A legal void that is beginning to be filled?

It is France that launched the initiative in the absence of a European consensus. The GAFA tax, which was widely adopted by the National Assembly and approved by the Senate, provides for a 3% tax on companies whose turnover from digital activities exceeds €750 million worldwide and €25 million in France. Regulating the system is a good idea in itself, but how can we remain attractive and competitive for digital companies when our European neighbors do not do the same? Nevertheless, Italy and Great Britain seem to be following the path opened by France.

Across the Atlantic, the message received from Paris gets a lukewarm reception: “I think it's a tax that is geared toward hitting American companies disproportionately,” declared Bob Lighthizer, US Trade Representative, on the eve of the adoption of the tax on digital services by Parliament.

For some, the legal barrier could be the only obstacle to the implementation of applications, API or other digital tools that quickly become indispensable to their users. For others, it gets in the way of the development of digital technologies on French soil and indirectly in Europe, forcing some to relocate.

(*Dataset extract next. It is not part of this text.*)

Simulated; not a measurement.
{"formula": "AgRhF6", "space_group": "P-1", "property": "electric field gradients and quadrupole couplings", "method": {"name": "r²SCAN", "program": "dft", "known_error": "In our tests on 74 crystals, none a known magnet or with a U, 83 quadrupole couplings lay typically 10% from the measured ones, but small ones can be far off, and in four salts with nearly degenerate d orbitals Fe's Mössbauer splittings were mostly 1.6 to 3 times too large."}, "notes": ["The gradients are for atoms at rest. Vzz is the tensor's principal value of largest size. A site's number counts its element's sites in the structure's order.", "The gradients are those of the magnetic state, whose order, uneven filling of the orbitals or slight distortion can give a site a gradient or an asymmetry that the structure's symmetry forbids. Where it makes a site's atoms differ, the largest is given.", "The remaining notes are on the crystal's structure and ground state.", "r²SCAN can choose the wrong magnetic order, or give one to a crystal that really has none."], "caution": "The crystal's structure or ground state is in some doubt; see the notes after the results.", "structure": {"cell": {"a": 4.986, "b": 5.034, "c": 5.551, "alpha": 113.66, "beta": 91.44, "gamma": 118.79}, "sites": [["Ag", "1a", 0, 0, 0], ["Rh", "1f", 0.5, 0, 0.5], ["F", "2i", 0.1222, 0.5741, 0.2775], ["F", "2i", 0.2677, 0.1524, 0.7212], ["F", "2i", 0.4355, 0.1728, 0.2641]], "relaxed_in": "r²SCAN", "starting_structure": "a calculated one from the Alexandria database"}, "values": {"sites": {"Ag": {"Vzz_1e21_V_per_m2": -13.1, "asymmetry": 0.29, "Vzz_axis": "towards a neighbouring F"}, "Rh": {"Vzz_1e21_V_per_m2": -15.6, "asymmetry": 0.36}, "F1": {"Vzz_1e21_V_per_m2": 16.7, "asymmetry": 0.56}, "F2": {"Vzz_1e21_V_per_m2": 17.1, "asymmetry": 0.22}, "F3": {"Vzz_1e21_V_per_m2": 17.6, "asymmetry": 0.59}}}, "ground_state": {"method": "r²SCAN", "program": "dft", "energy_above_hull_meV_per_atom": 0, "magnetic_order": "ferromagnetic"}, "notes_on_the_results": {"notes": ["By Löwdin's projections, Ag's d orbitals hold 9.44 electrons, and dxy + dx²−y² − (dxz + dyz)/2 − dz² is −0.37, with z along the axis of Vzz. These counts move charge from anions to cations, so they compare only between sites with like neighbours, and to about 0.03 electron. A positive imbalance makes Vzz more positive, but uneven p orbitals, which aren't counted, often outweigh it.", "The remaining notes are on the crystal's structure and ground state.", "The crystal's relaxation began in space group C2/m with 8 atoms in the primitive cell, and didn't keep that symmetry.", "Without a U, the gap in r²SCAN of a compound with moments on an open d shell can be several times too narrow.", "The ground state leaves out spin–orbit coupling, which is strong on Rh, and can change or remove the moments, and with them the order and any gap."]}, "run_times": {"this_property": ["r²SCAN single point with electric field gradients (32 atoms, 256 k-points, spin-polarised): 3.6 min on 16 vCPUs (AMD EPYC).", "r²SCAN single point (32 atoms, 256 k-points, spin-polarised): 4.1 min on 16 vCPUs (AMD EPYC).", "Together these used 2.0 vCPU-hours."]}}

Where is the limit? Super apps

New uses, new players, the revolution of online distribution appears unlimited. The latest announcement to date is the creation of the crypto currency called Libra by Facebook (the largest customer database in the world) with a global launch in 2020. Uber, Lyft, Booking and Expedia as well as the main payment platforms are with the American company on this project.

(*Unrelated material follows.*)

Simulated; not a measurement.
{"formula": "Sc5Rh4Si10", "space_group": "P4/mbm", "property": "surface energy and work function", "of": {"face": "(1 1 0)", "termination": "half a plane of Sc, with 2 Si at 0.32 Å beneath it as cut"}, "method": {"name": "r²SCAN on a slab", "program": "dft", "known_error": "In our r²SCAN tests, work functions were 0.2 eV too low on average and up to 0.7 (37 faces of 16 crystals), and five elements' mean surface energies within 21% of measurement; compounds' are untested."}, "notes": ["The surface stress is rough: in our test on one face of a metal, it went from 0.8 to 1.9 N/m with the mesh and the thickness.", "The cut leaves half of one plane on each side, and a face that ends in a whole plane can have very different values.", "The cut breaks 28.3 Sc–Si (2.77 to 3.20 Å), 5.7 Rh–Si (2.45 Å), 5.7 Sc–Rh (3.04 Å) and 2.8 Sc–Sc (3.70 Å) bonds per nm², for the two new faces together.", "The slab is bare and stoichiometric. A learned potential (PET-OMat) chose its cut and starting positions, from which r²SCAN relaxed it. A reconstruction may have been missed, and no other thickness was tried."], "caution": "Some of these results are doubtful; see the notes after them.", "structure": {"cell": {"a": 12.341, "c": 4.044}, "sites": [["Sc", "2a", 0, 0, 0], ["Sc", "4h", 0.1137, 0.6137, 0.5], ["Sc", "4h", 0.3256, 0.8256, 0.5], ["Rh", "8i", 0.0205, 0.2458, 0], ["Si", "4g", 0.4341, 0.9341, 0], ["Si", "8i", 0.1637, 0.7992, 0], ["Si", "8j", 0.0039, 0.1537, 0.5]], "relaxed_in": "r²SCAN", "starting_structure": "a calculated one from the Materials Project", "slab": {"atoms": 76, "thickness_A": 17.5, "surface_cell": {"a": 4.04, "b": 17.45, "gamma": 90.0}}}, "values": {"surface_energy_J_per_m2": 1.5, "work_function_eV": 3.79, "tensile_surface_stress_averaged_over_directions_N_per_m": 1.4, "outer_atoms_move_out_from_slab_middle_A": {"Sc": -0.24}}, "ground_state": {"method": "r²SCAN", "program": "dft", "energy_above_hull_meV_per_atom": 32, "magnetic_order": "none"}, "notes_on_the_results": {"notes": ["Relaxing moves Si atoms by up to 1.2 Å, so the values are of a face that has rearranged, and may no longer end as it was cut.", "Another cut of this face gives 1.64 J/m², as the mean of its two sides."]}, "run_times": {"this_property": ["The learned potential PET-OMat, first guess at the structure, which DFT may not use (38 atoms): 12 s on 4 vCPUs (AMD EPYC).", "The learned potential PET-OMat, screening and relaxations of candidate slabs, 4 runs: from 77 s (at most 112 atoms, 1 face) to 3.5 min (at most 200 atoms, 5 faces) on 16 vCPUs, summing to 9.2 min.", "r²SCAN relaxation in a fixed cell, 6 runs (cell with vacuum): from 54 s (38 atoms, 27 k-points, 8 steps) to 9.1 min (152 atoms, 9 k-points, 7 steps) on 16 vCPUs, summing to 22 min.", "r²SCAN single point, 10 runs: from 45 s (38 atoms, 448 k-points) to 5.0 min (152 atoms, 16 k-points, cell with vacuum) on 16 vCPUs (AMD EPYC), summing to 18 min.", "Together these used 13 vCPU-hours.", "These runs were for 6 cuts of its faces together."]}}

The WeChat model outlines what a super app can do. "Traditional" OTAs are very far from this model and are not intended to reach it, but what levers should be activated to remain competitive and inescapable in the face of newcomers who are mixing a huge amount of data about their customers and have technologies that are constantly improving?

The strength of digital specialists: the customer experience

Making the purchasing tunnel intuitive and fluid is central to the success of digital platforms. Whether it is the arrival of OTAs or new players, the goals are the same: provide the customer with as many services/products as possible, as quickly as possible.

At a time when billions of human beings have their phones in hand as soon as they get up and only put them down at their bedside when they go to bed, digital technologies are perceived as essential more than ever before. And they are becoming so for certain aspects of everyday life and at work. It will take a long time to find a balance between man and the digital machine and it is constantly evolving. How can we perceive the fact that artificial intelligence is capable of creating a work of art, painting or writing poetry?

At all levels of use, the digital market is still far from having demonstrated its limits in this new ecosystem, people must find their place and exercise a profession where they will bring real added value.

The challengers

With a computer, knowledge in programming and a good concept, THE right platform or application can be created. Airbnb or Uber are perfect examples. They navigate in unicorn waters without the precedence and profile of a corporation like Google, Amazon or Alibaba.

The historical actors of digital tourism are not to be neglected either. Booking seeks verticality by broadening its range of offers and therefore its points of contact with its customers. However, the platform is not in a strong position vis-à-vis hoteliers who have postponed the increase in commission that the website wanted to impose on them at the beginning of the 2019 summer season.

Expedia, on the other hand, is trying to improve its efficiency and therefore its profitability. CEO Mark Okerstrom wants to develop cross-selling and simplify its activities.

One thing is certain, the future of digital tools for tourism will not fail to surprise considering the speed at which technologies are evolving and the inventiveness of all the different creators.